Associate Dean of the College of Engineering and Civil Engineering Professor Dr. Laurence Jacobs has been asked to give a keynote presentation before the 40th Review of Progress in QNDE and 10th ICBM, to be held in Baltimore Maryland on July 21-26.
His presentation, “Nonlinear Ultrasonics for Structural Health Awareness” will look at applications to characterize fatigue, thermal embrittlement and irradiation damage in nickel-based superalloys, aluminum, steels and stainless steels, as well as alkali silica reaction (ASR) damage in concrete.
The annual Quantitative Nondestructive Evaluation (QNDE) conference is a meeting of academic and industry professionals designed to bring together research and early engineering for the presentation of ideas and results to transfer to engineering development.
Central to Jacobs’ talk is the importance of collecting accurate quantitative information on the state of damaged structural materials.

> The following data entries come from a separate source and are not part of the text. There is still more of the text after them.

PtRh3 (space group I4/mmm) by r²SCAN → DOS within ~0.2 eV of EF 1.430 states/eV per atom, Fermi velocity averaged over the Fermi surface 4.386 10⁵ m/s, orientationally averaged unscreened plasma frequency 8.911 eV, unscreened plasma energy in the basal plane 9.077 eV, ħω_p,c 8.568 eV, mean ρ0 × λ over crystal directions 3.664 10⁻¹⁶ Ω m²
TiPtNi2 (space group P4/mmm) by LAK → cell volume per atom 13.2 Å³ per atom
CdLiRbF6 (space group P312) by WC (remark: doubtful: a missing or small moment may come from starting with too little spin, or none) → frequency of the lowest Γ-point optical mode (negative values denote imaginary frequencies) 49.02 cm-1
Rh2Nb (space group Cmmm) by HSE → ΔHf -0.69 eV/atom
InKCs2I4 (space group P2/m) by r²SCAN → frequency of the lowest Γ-point optical mode (negative values denote imaginary frequencies) 18.21 cm-1, average ε∞ 3.241, static refractive index n(0) averaged over directions 1.800
Cd2TeO (space group P-4m2) by r²SCAN → cell volume per atom 23.8 Å³ per atom
Al4Cu2NiRu (space group Pmmm) by SevenNet-l3i5 (machine-learned potential) → incompressibility 133 GPa
thortveitite (Sc2Si2O7), ε_biax = +2.4% in the (001) plane by DFT-LDA → computed direct band gap 4.427 eV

Computed values

Compound  Case  Functional  Remark  Lattice constant a [Å]
ZB GaN containing 12.5% zinc and 12.5% hafnium (cation basis)  zero stress, one Ga36Zn6Hf6N48 special quasirandom structure (SQS)  LDA  not checked against measurements  4.519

Computed values

compound, space group, theory, calculated lowest direct bandgap [eV]
VMgSi₂O₆, C2/c, HSE06, 3.39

“Health monitoring of structural components will require the development of advanced sensing techniques capable of providing quantitative information on the damage state of structural materials,” he writes.
“By focusing on nonlinear acoustic techniques, it is possible to measure absolute, strength based material parameters that can then be coupled with uncertainty models to enable accurate and quantitative life prediction. Starting at the material level, this talk will summarize current research that involves a combination of sensing techniques and physics-based models to characterize damage in both metallic and cement-based materials.
“In metals, these nonlinear ultrasonic measurements can sense material state, before the formation of micro- and macro-cracks. A variety of sensing techniques including second harmonic generation and wave mixing will be considered. Since these nonlinear acoustic techniques are acoustic wave based, component interrogation can be performed with bulk, surface and guided waves using the same underlying material physics; these nonlinear ultrasonic techniques provide results which are independent of the wave type used. Recent physics-based models consider the evolution of damage due to dislocations, slip bands, interstitials, and precipitates in the lattice structure, which can lead to localized damage.”
The Review of Progress in Quantitative Nondestructive Evaluation (QNDE) is sponsored by QNDE Programs and organized by the Center for Nondestructive Evaluation at Iowa State University in cooperation with the Air Force Research Laboratory, the Army Research Laboratory, the American Society for Nondestructive Testing, the U.S. Department of Energy, the Federal Aviation Administration, the National Aeronautics and Space Administration-LaRC, and the National Science Foundation.